Active-Active & Federated, Memory Speed, Table Rewrite Causes, PostgreSQL Shibboleth

In this episode of Scaling Postgres, we discuss setting up active-active instances with federation, the impact of memory speed, the causes of table rewrites and the Postgres shibboleth.

Content Discussed

YouTube Video

Podcast Audio

Transcript

All right. I hope that your friends, family, and coworkers continue to do well. Our first piece of content is "Active-Active PostgreSQL Federation on Kubernetes". This is from blog.crunchydata.com and they're talking about a process of essentially creating a set of federated PostgreSQL instances where all of them are essentially primaries or masters. Now, for this post, you can actually ignore the Kubernetes part because some of the interesting parts about it are how you're maintaining these active ones. They're using a combination of logical replication and partitioning. So what they did is they set up three different PostgreSQL clusters or three different instances. Now, their example here uses Kubernetes, but you don't have to use it that way. But basically, you have three different instances.

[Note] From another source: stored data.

With r²SCAN+rVV10, we obtain for polar orthorhombic (Pca21) ZrO2 with La on 12.5% of the cation sites and compensating vacancies on 3.12% of the O sites, with the dopants clustered on neighbouring sites (stress-free, Zr28La4O62 cell) (remark: the polar phase is strongly distorted) a mean Bader charge of La of 2.14 e, a mean Bader charge of Zr of 2.68 e and a mean Bader charge of O of -1.35 e.
With r²SCAN+rVV10, we obtain for orthorhombic antipolar Hf0.5Zr0.5O2 (space group No. 61, Pbca) containing lanthanum on 6.25% of its cation sites and charge-balancing oxygen vacancies on 1.56% of its O sites (polar-phase (001) in-plane lattice, ε∥ = -1%, this phase in its lowest-energy epitaxial orientation, single quasirandom Hf15Zr15La2O63 supercell) a mean Bader charge of La of 2.13 e, a mean Bader charge of Hf of 2.73 e, a mean Bader charge of Zr of 2.68 e and a mean Bader charge of O of -1.35 e.
Calculations on tetragonal (P42/nmc) ZrO2 with La on 12.5% of the cation sites, Ce on 6.25% of the cation sites and compensating vacancies on 3.12% of the O sites (stress-free, one quasi-random Zr26La4Ce2O62 cell) with r²SCAN+rVV10 (remark: the tetragonal cell is distorted, and is tetragonal only on average) yield a mean Bader charge of La of 2.16 e, a mean Bader charge of Zr of 2.69 e, a mean Bader charge of Ce of 2.41 e and a mean Bader charge of O of -1.34 e.
With r²SCAN+rVV10, we obtain for (La, Gd)-codoped HfO2 in the antipolar Pbca structure (6.25% and 6.25% cation substitution, respectively, with compensating vacancies at 3.12% of O sites) (zero stress, one Hf28La2Gd2O62 special quasirandom structure (SQS)) a mean Bader charge of La of 2.15 e, a mean Bader charge of Hf of 2.72 e, a mean Bader charge of Gd of 2.21 e and a mean Bader charge of O of -1.37 e.
Calculations on orthorhombic Pca2_1 Hf0.5Zr0.5O2 with La and Ti on 6.25% and 3.12% of the cation sites and compensating V_O on 1.56% of the O sites (zero stress, one Zr15Hf14La2TiO63 special quasirandom structure (SQS)) with r²SCAN+rVV10 yield a mean Bader charge of La of 2.13 e, a mean Bader charge of Hf of 2.72 e, a mean Bader charge of Zr of 2.69 e, a mean Bader charge of Ti of 2.34 e and a mean Bader charge of O of -1.35 e.
With r²SCAN+rVV10, we obtain for (La,Ge):Hf0.5Zr0.5O2, tetragonal P42/nmc, 6.25% La plus 3.12% Ge cation-site substitution with compensating vacancies on 1.56% of O sites (zero stress, one Zr15Hf14La2GeO63 special quasirandom structure (SQS)) a mean Bader charge of La of 2.16 e, a mean Bader charge of Hf of 2.73 e, a mean Bader charge of Zr of 2.69 e, a mean Bader charge of Ge of 2.50 e and a mean Bader charge of O of -1.36 e.
With r²SCAN+rVV10, we obtain for antipolar orthorhombic (Pbca) Hf0.5Zr0.5O2 with La on 6.25% of the cation sites and compensating vacancies on 1.56% of the O sites (stress-free, one quasi-random Hf15Zr15La2O63 cell) a mean Bader charge of La of 2.14 e, a mean Bader charge of Hf of 2.73 e, a mean Bader charge of Zr of 2.68 e and a mean Bader charge of O of -1.36 e.
Calculations on polar orthorhombic (Pca21) Hf0.5Zr0.5O2 with La on 12.5% of the cation sites and F on 6.25% of the anion sites (stress-free, one quasi-random Hf14Zr14La4O60F4 cell) with r²SCAN+rVV10 yield a mean Bader charge of La of 2.17 e, a mean Bader charge of Hf of 2.73 e, a mean Bader charge of Zr of 2.69 e, a mean Bader charge of O of -1.35 e and a mean Bader charge of F of -0.81 e.
Calculations on ZrO2 with the monoclinic P21/c structure, La acceptors on 18.8% of the cation sublattice, O-site vacancies (4.69%) providing charge compensation (zero stress, one Zr26La6O61 special quasirandom structure (SQS)) with r²SCAN+rVV10 yield a mean Bader charge of La of 2.14 e, a mean Bader charge of Zr of 2.66 e and a mean Bader charge of O of -1.35 e.
With r²SCAN+rVV10, we obtain for polar orthorhombic (Pca21) ZrO2 with La on 6.25% of the cation sites and Ta on 6.25% of the cation sites ((001) film at 0% biaxial strain, one quasi-random Zr28La2Ta2O64 cell) a mean Bader charge of La of 2.15 e, a mean Bader charge of Zr of 2.69 e, a mean Bader charge of Ta of 3.03 e and a mean Bader charge of O of -1.34 e.
With r²SCAN+rVV10, we obtain for La-doped polar orthorhombic ZrO2 (Pca2₁) with La on 6.25% of cation sites and charge-compensating vacancies on 1.56% of O sites ((001) film, equibiaxial strain 0%, one SQS realization, cell contents Zr30La2O63) a mean Bader charge of La of 2.14 e, a mean Bader charge of Zr of 2.68 e and a mean Bader charge of O of -1.35 e.
Calculations on (La,Al):HfO2, tetragonal P42/nmc, 6.25% La plus 6.25% Al cation-site substitution with compensating vacancies on 3.12% of O sites (zero stress, one Hf28La2Al2O62 special quasirandom structure (SQS)) with r²SCAN+rVV10 (remark: the tetragonal cell is distorted, and is tetragonal only on average) yield a mean Bader charge of La of 2.16 e, a mean Bader charge of Hf of 2.73 e, a mean Bader charge of Al of 2.58 e and a mean Bader charge of O of -1.38 e.
With r²SCAN+rVV10, we obtain for monoclinic (P21/c) Hf0.5Zr0.5O2 with La on 12.5% and Si on 6.25% of cation sites and compensating vacancies on 3.12% of O sites (zero stress, one Hf13Zr13La4Si2O62 special quasirandom structure (SQS)) a mean Bader charge of La of 2.15 e, a mean Bader charge of Hf of 2.70 e, a mean Bader charge of Zr of 2.68 e, a mean Bader charge of Si of 3.30 e and a mean Bader charge of O of -1.37 e.
With r²SCAN+rVV10, we obtain for La-doped tetragonal (P42/nmc) HfO2 with La on 6.25% of cation sites and compensating vacancies on 1.56% of O sites (polar-phase (111) in-plane lattice, ε∥ = 0%, this phase in its lowest-energy epitaxial orientation, single quasirandom Hf30La2O63 supercell) (remark: the tetragonal cell is distorted, and is tetragonal only on average) a mean Bader charge of La of 2.15 e, a mean Bader charge of Hf of 2.73 e and a mean Bader charge of O of -1.37 e.
With r²SCAN+rVV10, we obtain for monoclinic (P21/c) ZrO2 with La on 3.12% and Gd on 3.12% of cation sites and compensating vacancies on 1.56% of O sites (zero stress, one Zr30LaGdO63 special quasirandom structure (SQS)) a mean Bader charge of La of 2.13 e, a mean Bader charge of Zr of 2.68 e, a mean Bader charge of Gd of 2.20 e and a mean Bader charge of O of -1.34 e.
Calculations on P21/c HfO2 with 6.25% of the cations replaced by La and 3.12% by W (zero stress, one Hf29La2WO64 special quasirandom structure (SQS)) with r²SCAN+rVV10 yield a mean Bader charge of La of 2.14 e, a mean Bader charge of Hf of 2.72 e, a mean Bader charge of W of 3.12 e and a mean Bader charge of O of -1.35 e.
Calculations on monoclinic (P21/c) Hf0.5Zr0.5O2 with La on 12.5% of the cation sites and compensating vacancies on 3.12% of the O sites (clamped to the polar phase's (111) plane at +2% biaxial strain, in its own lowest orientation, one quasi-random Hf14Zr14La4O62 cell) with r²SCAN+rVV10 yield a mean Bader charge of La of 2.15 e, a mean Bader charge of Hf of 2.71 e, a mean Bader charge of Zr of 2.67 e and a mean Bader charge of O of -1.35 e.
With r²SCAN+rVV10, we obtain for polar orthorhombic (Pca21) HfO2 with La on 6.25% of the cation sites, Ce on 3.12% of the cation sites and compensating vacancies on 1.56% of the O sites (stress-free, one quasi-random Hf29La2CeO63 cell) a mean Bader charge of La of 2.13 e, a mean Bader charge of Hf of 2.73 e, a mean Bader charge of Ce of 2.42 e and a mean Bader charge of O of -1.36 e.
Calculations on (La, Sc)-codoped Hf0.5Zr0.5O2 in the antipolar Pbca structure (3.12% and 3.12% cation substitution, respectively, with compensating vacancies at 1.56% of O sites) (zero stress, one Hf15Zr15LaScO63 special quasirandom structure (SQS)) with r²SCAN+rVV10 yield a mean Bader charge of La of 2.12 e, a mean Bader charge of Hf of 2.72 e, a mean Bader charge of Zr of 2.69 e, a mean Bader charge of Sc of 2.14 e and a mean Bader charge of O of -1.36 e.
Calculations on orthorhombic Pca2_1 ZrO2 with La and Gd on 6.25% and 6.25% of the cation sites and compensating V_O on 3.12% of the O sites (zero stress, one Zr28La2Gd2O62 special quasirandom structure (SQS)) with r²SCAN+rVV10 (remark: the polar phase is strongly distorted) yield a mean Bader charge of La of 2.15 e, a mean Bader charge of Zr of 2.68 e, a mean Bader charge of Gd of 2.21 e and a mean Bader charge of O of -1.35 e.
With r²SCAN+rVV10, we obtain for polar orthorhombic (Pca21) HfO2 with La on 12.5% of the cation sites and W on 6.25% of the cation sites (zero stress, one Hf26La4W2O64 special quasirandom structure (SQS)) a mean Bader charge of La of 2.15 e, a mean Bader charge of Hf of 2.73 e, a mean Bader charge of W of 3.11 e and a mean Bader charge of O of -1.34 e.
Calculations on monoclinic (P21/c) ZrO2 with La on 3.12% and Al on 3.12% of cation sites and compensating vacancies on 1.56% of O sites (zero stress, one Zr30LaAlO63 special quasirandom structure (SQS)) with r²SCAN+rVV10 yield a mean Bader charge of La of 2.13 e, a mean Bader charge of Zr of 2.68 e, a mean Bader charge of Al of 2.60 e and a mean Bader charge of O of -1.35 e.
With r²SCAN+rVV10, we obtain for monoclinic (P21/c) ZrO2 with La on 12.5% and Ge on 6.25% of cation sites and compensating vacancies on 3.12% of O sites (zero stress, one Zr26La4Ge2O62 special quasirandom structure (SQS)) a mean Bader charge of La of 2.15 e, a mean Bader charge of Zr of 2.67 e, a mean Bader charge of Ge of 2.49 e and a mean Bader charge of O of -1.34 e.
Calculations on the tetragonal polymorph of HfO2 (P42/nmc) with 6.25% of its cation sites taken by La and 6.25% by Ta (zero stress, one Hf28La2Ta2O64 special quasirandom structure (SQS)) with r²SCAN+rVV10 (remark: the tetragonal cell is distorted, and is tetragonal only on average) yield a mean Bader charge of La of 2.15 e, a mean Bader charge of Hf of 2.73 e, a mean Bader charge of Ta of 3.02 e and a mean Bader charge of O of -1.36 e.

They called one hippo-east, one hippo-central, and one hippo-west. Now, I'm going to skip ahead to the partitioning scheme because that helps you understand a little bit about what this post is talking about. So they created a hippos table, and they're using a UUID for every ID of it. They're doing this to avoid using sequences because sequences don't get carried over with logical replication. If you're doing this type of federation, it's easier to just use a UUID for your IDs in this case. Then they set up a default partition, they just called Hippo default, and then a hippo east, central, and west. So for each geographical server, essentially they set up a separate partition for it. So each instance only inserts data into its own partition. So east will only insert into the east partition.

The central server will only insert data into the central table, and the west will only insert into the west table. Now, they did some additional steps here where they set up a way to identify each cluster and they actually insert the data into the default partition and then create a trigger that then moves it into the proper partition based upon what the node name was. But if you have a way to insert the data directly into the table like your application knows, it's only inserting data into say, hippo-e, it's always going to be setting hippo-east. I don't think you need to do these additional steps that they've laid out here, but basically, each instance inserts its data into its own partition. Then what you do is you set up the sharing where you set up a publication on each of the nodes.

So for example, you create a publication in hippo-east for the hippo-east partition. You set up a publication in hippo-central for the hippo-central table, and then you have every other node subscribe to every other publication. So hippo-central needs to subscribe to east and west. Hippo-west needs to subscribe to east and central, and of course, hippo-east subscribes to central and west. Once you get this all working, all the data will be synchronized across all the different nodes and they're placed into the proper locations of each node's partition table. He's showing this example here where he queried east and yet you can see all the data from the different nodes because he's querying it from the parent table and you can see that it is properly placed in all of the different partitions.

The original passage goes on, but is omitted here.